Top Secret
Read Romans 2:1-16.
“This will take place on the day when God will judge men’s secrets through Jesus Christ, as my gospel declares” (v. 16).
As the 1968 football season neared, the Longhorns shrouded their new offense in absolute secrecy. It turned out, though, that some students, broadcasters, and even the opposing coaches from Houston knew all about this secret.
The scheme was the brainchild of assistant coach Emory Bellard. (See Devotion No. 30.) Everything about this new-fangled formation was top secret. Darrell Royal and his coaches talked to no one about it and closed all practices to outsiders. Then at a press party the night before the season-opening game with 11th-ranked Houston, a member of the Cougar radio broadcasting team walked up to Royal with a diagram of the new offense. He asked the coach what he called it. An understandably upset Royal asked him how he knew about it. It turned out the secret was no secret at all -- at least not in Houston.
The weak spot in the coaches’ attempts at stealth lay in the fact that they obviously had to let their players in on the secret. The sister of one of the Houston players had a boyfriend who played for Texas. That Longhorn player told his girlfriend who told her brother who told his coaches that Texas had a new offense that looked a lot like the Veer offense Houston head coach Bill Yeoman had invented in 1964.

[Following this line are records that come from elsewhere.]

Properties predicted by machine learning for real and hypothetical materials.

| formula | symmetry | system | functional | remark | defect formation energy with EF halfway between the VBM and CBM [eV] |
|---|---|---|---|---|---|
| BaTiO3 | C2221 | Hg on Ba's site, in the growth that favours it most | ML-r²SCAN with HSE06 band edges | further charges may be stable | 1.7 |
| Ag2Ga2SeS3 | C2 | interstitial H atom, in the growth that favours it most | ML-r²SCAN with HSE06 band edges | further charges may be stable | 1.4 |
| Sr2CaUS6 | P21/c | Tm substitutional on Sr, in the growth that favours it most | ML-r²SCAN+rVV10 with HSE06 band edges | further charges may be stable | 0.3 |
| GaAs | F-43m | Mg on Ga's site, in the growth that favours it most | ML-r²SCAN with HSE06 band edges | further charges may be stable | 0.3 |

Estimates, from a fitted model

Columns: ML-estimated volume per atom [Å³]; ML-estimated heat conductivity [W/mK]; ML-estimated Debye temperature [K]
EuLa2BrO4: 18.2 3.0 290
silver antimonide (Ag$_{15}$Sb$_4$): 18.7 32 180
Cu$_2$H$_2$Mg$_5$O$_{24}$Si$_8$: 10.8 4.6 620
BaCdFe$_{0.05}$Al$_{0.95}$F$_7$: 13.6 1.5 320
potassium aluminum nitride (K$_3$AlN$_2$): 19.3 2.4 320
H$_6$LiMn$_3$S$_{24}$Se$_8$: 22 1.3 190
Zn2WMoO7: 11.3 2.4 400
Ge$_3$S$_9$SnTl$_2$: 25 0.76 210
Zn3InPt4 in R3m, no. 160
functional: ML-r2SCAN
plasma frequency: 6.6 eV

AgSr2Si in Cmcm, no. 63
functional: ML-r2SCAN
plasma frequency: 2.4 eV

Compound, Symmetry, Functional, C_abs/V of a small sphere in water (400–700 nm) [μm²/μm³]
MgNi4Ge2, P42/mnm, ML-r²SCAN, 21.7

Estimates from a network trained on simulations for possibly hypothetical materials

Calculations on an isolated Nb solute atom in Ti [P6_3/mmc] with ML-r2SCAN yield a solution energy relative to the elemental solute of 0.4 eV.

Perhaps adding insult to injury, a Houston sportswriter came up with the name for the offense that stuck. After the game, a 20-20 tie, a writer asked Royal what he called his offense, and he replied, “I don’t know. What do you guys think?” A writer said it looked like a chicken pully-bone and offered the name “wishbone.”
Soon the whole college football world would know about this “secret” offense that took the Horns to thirty straight wins and two national titles.
We must be vigilant about the personal information we prefer to keep secret. Much information about us -- from credit reports to what movies we rent -- is readily available to prying and persistent persons. In our information age, people we don’t know may know a lot about us — or at least they can find out.
While diligence may allow us to be reasonably successful in keeping some secrets from the world at large, we should never deceive ourselves into believing we are keeping secrets from God. God knows everything about us, including all those things we wouldn’t want proclaimed at church. All our sins, mistakes, failures, shortcomings, quirks, prejudices, and desires – God knows all our would-be secrets.
But here’s something God hasn’t kept a secret: No matter what he knows about us, he loves us still.
In the Wishbone, all you had to do was be a little afraid. – James Street on the secret to being a successful Wishbone quarterback
We have no secrets before God, and it’s no secret that he nevertheless loves us still.